MUST formed a few months ago, with the goal of making Malibu’s four schools into their own district, after an incident that pitted Malibu parents against Deasy led many Malibuites to believe they had little say in affairs of the joint district.

Malibu parents clashed with Deasy last winter over his proposal, which has been preliminarily adopted by the board, to place 15 percent of donations to schools into an “equity fund” that would be distributed throughout the district.

MUST President Tom Sorce said in an interview earlier in the summer that the gift policy itself was not a pivotal issue, but the16 or so parents were “energized” by the way Deasy handled the debate, in which many felt Malibu voices were ignored.

Sandy Thacker, MUST secretary, emphasized at the board meeting that MUST’s initiative to split from Santa Monica stemmed from a desire to have local control over Malibu students’ education, not from problems with Santa Monica.

Malibu students’ interests “must by nature come second” in the Santa Monica-Malibu district, Thacker said, because Malibu students make up less than 20 percent of the student population. “The majority must rule,” she said. “We know and acknowledge that you are not in any way at fault. You inherited a district that is flawed in its architecture.”

This is not the first time Malibu has tried to split from Santa Monica. In 1980 Malibu submitted a petition to the county but stopped the process when the county board voted against it.

At that time, the district board did what it seems poised to do now, took no position on the separation itself but supported the process.

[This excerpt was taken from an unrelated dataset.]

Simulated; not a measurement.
{"formula": "C17H15BrO3S", "space_group": "P-1", "property": "band gap", "method": {"name": "HSE06, without phonons or spin–orbit coupling, but for the values that name the coupling", "program": "dft", "known_error": "In our tests on crystals of molecules or rare-gas atoms, HSE06's gap was 2 to 4.6 eV narrower than our G₀W₀'s and 3.8 narrower than one measured band gap, though 0.3 above one edge of absorption."}, "notes": ["HSE06's band edges were sought on its k-mesh, at points where the ground state's bands lie at or near their edges, and where its own levels pointed to a narrower gap. So a place that symmetry doesn't fix is usually taken from those bands, and is only rough.", "Coordinates of k are in the reciprocal axes of the conventional cell."], "values": {"band_gap_eV": 4.15, "gap_type": "indirect, but nearly direct", "valence_top_at": "near k = (0.22, 0.09, 0.47)", "conduction_bottom_at": "zone-boundary point k = (0, 0.5, 0.5)", "least_direct_gap_eV": 4.17, "least_direct_gap_at": "near k = (0.27, 0.18, −0.11)", "band_gap_with_spin_orbit_eV": 4.15}, "structure": {"cell": {"a": 7.902, "b": 9.808, "c": 9.97, "alpha": 78.73, "beta": 78.93, "gamma": 77.73}, "sites": [["C", "2i", 0.0292, 0.2943, 0.3944], ["C", "2i", 0.0725, 0.5625, 0.6371], ["C", "2i", 0.0966, 0.186, 0.3202], ["C", "2i", 0.1678, 0.1227, 0.5342], ["C", "2i", 0.1884, 0.072, 0.4094], ["C", "2i", 0.2168, 0.1141, 0.7779], ["C", "2i", 0.237, 0.0496, 0.6507], ["C", "2i", 0.25, 0.3839, 0.9725], ["C", "2i", 0.269, 0.2498, 0.0514], ["C", "2i", 0.2785, 0.6027, 0.1944], ["C", "2i", 0.2844, 0.9366, 0.3973], ["C", "2i", 0.3326, 0.9147, 0.6373], ["C", "2i", 0.3544, 0.8626, 0.5133], ["C", "2i", 0.3967, 0.4319, 0.8929], ["C", "2i", 0.4206, 0.7868, 0.0266], ["C", "2i", 0.4338, 0.1638, 0.0528], ["C", "2i", 0.4373, 0.6527, 0.1082], ["H", "2i", -0.0052, 0.4829, 0.6371], ["H", "2i", 0.0907, 0.185, 0.794], ["H", "2i", 0.1148, 0.547, 0.7372], ["H", "2i", 0.1219, 0.4502, 0.9725], ["H", "2i", 0.188, 0.5463, 0.558], ["H", "2i", 0.1723, 0.6224, 0.1333], ["H", "2i", 0.2241, 0.0335, 0.8697], ["H", "2i", 0.2309, 0.6601, 0.2822], ["H", "2i", 0.3198, 0.1762, 0.7684], ["H", "2i", 0.3029, 0.8927, 0.303], ["H", "2i", 0.3071, 0.49, 0.2352], ["H", "2i", 0.2918, 0.8528, 0.027], ["H", "2i", 0.3899, 0.85, 0.7242], ["H", "2i", 0.3814, 0.537, 0.832], ["H", "2i", 0.4474, 0.0589, 0.1139], ["O", "2i", 0.0711, 0.7163, 0.8897], ["O", "2i", 0.0702, 0.2568, 0.5247], ["O", "2i", 0.1035, 0.0383, 0.1345], ["S", "2i", 0.0826, 0.185, 0.1484], ["Br", "2i", 0.492, 0.6785, 0.5033]], "relaxed_in": "r²SCAN+rVV10", "starting_structure": "a measured one from the Crystallography Open Database"}, "ground_state": {"method": "r²SCAN+rVV10", "program": "dft", "energy_above_hull_meV_per_atom": 208, "band_gap_eV": 3.43, "magnetic_order": "none"}, "notes_on_the_results": {"notes": ["Spin–orbit coupling doesn't change the gap in r²SCAN on this structure, and so is taken not to change HSE06's."]}, "run_times": {"this_property": ["HSE06 single point with band energies (74 atoms, 8 k-points, bands at 7 k-points): 52 s on 32 vCPUs (Intel Xeon).", "r²SCAN single point, 2 runs (74 atoms): 14 s (12 k-points) and 42 s (60 k-points) on 16 vCPUs (Intel Xeon).", "r²SCAN single point with band energies, 3 runs (74 atoms, 12 k-points): from 45 s (bands at 45 k-points) to 66 s (bands at 67 k-points) on 16 vCPUs (Intel Xeon), summing to 2.6 min.", "r²SCAN+SOC single point with band energies (74 atoms, 12 k-points, with a search for the band edges over many further k-points): 95 s on 16 vCPUs (Intel Xeon).", "Together these used 1.8 vCPU-hours.", "Of these, the runs added for a study of the band edges with spin–orbit coupling (methods run: r²SCAN, r²SCAN+SOC) used 82 vCPU-minutes.", "A calculation may also rest on runs that weren't added for it."]}}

There was also talk of a Malibu district at the time Malibu High was formed about 10 years ago, but people involved in that discussion said Malibuites concluded they did not have the facilities or tax base to support a district at that time.

MUST hired a former State Board of Education member to conduct a feasibility study over the past few months, and he concluded that Malibu now has adequate finances and meets the state’s other requirements to support its own district.

Deasy said Thursday that he had met with MUST representatives and believed the board should support the democratic process, as it did in 1980.

“I strongly recommend that a position of neutrality be taken throughout this process,” he said.

From the time MUST made its intentions public in July, Deasy has said the potential separation was a “citizen issue” and not something for school officials to decide.

“Since it’s apparent that the community of Malibu, or at least a segment thereof, wants to examine these issues, I suggest that nothing stand in the way of the democratic process,” he told the board Thursday.

The board members seemed to agree with Deasy’s sentiment.

Mike Jordan, the board’s only Malibu resident, said the discussion of separation, though it might be a difficult subject to broach, was “a dialogue that needs to go forward.”

“Even though we have a limited role [in the decision],” Jordan said, “I think it needs to go on the record that we support the people of Malibu.”

“I think it’s important that we support this process,” Vice Chair Emily Bloomfield said. “I also respect the fact that this group is going to the voters [to collect signatures] and really doing their due diligence.”

An update on special education programs was postponed until Sept. 9 at the request of parents who could not attend last week’s meeting.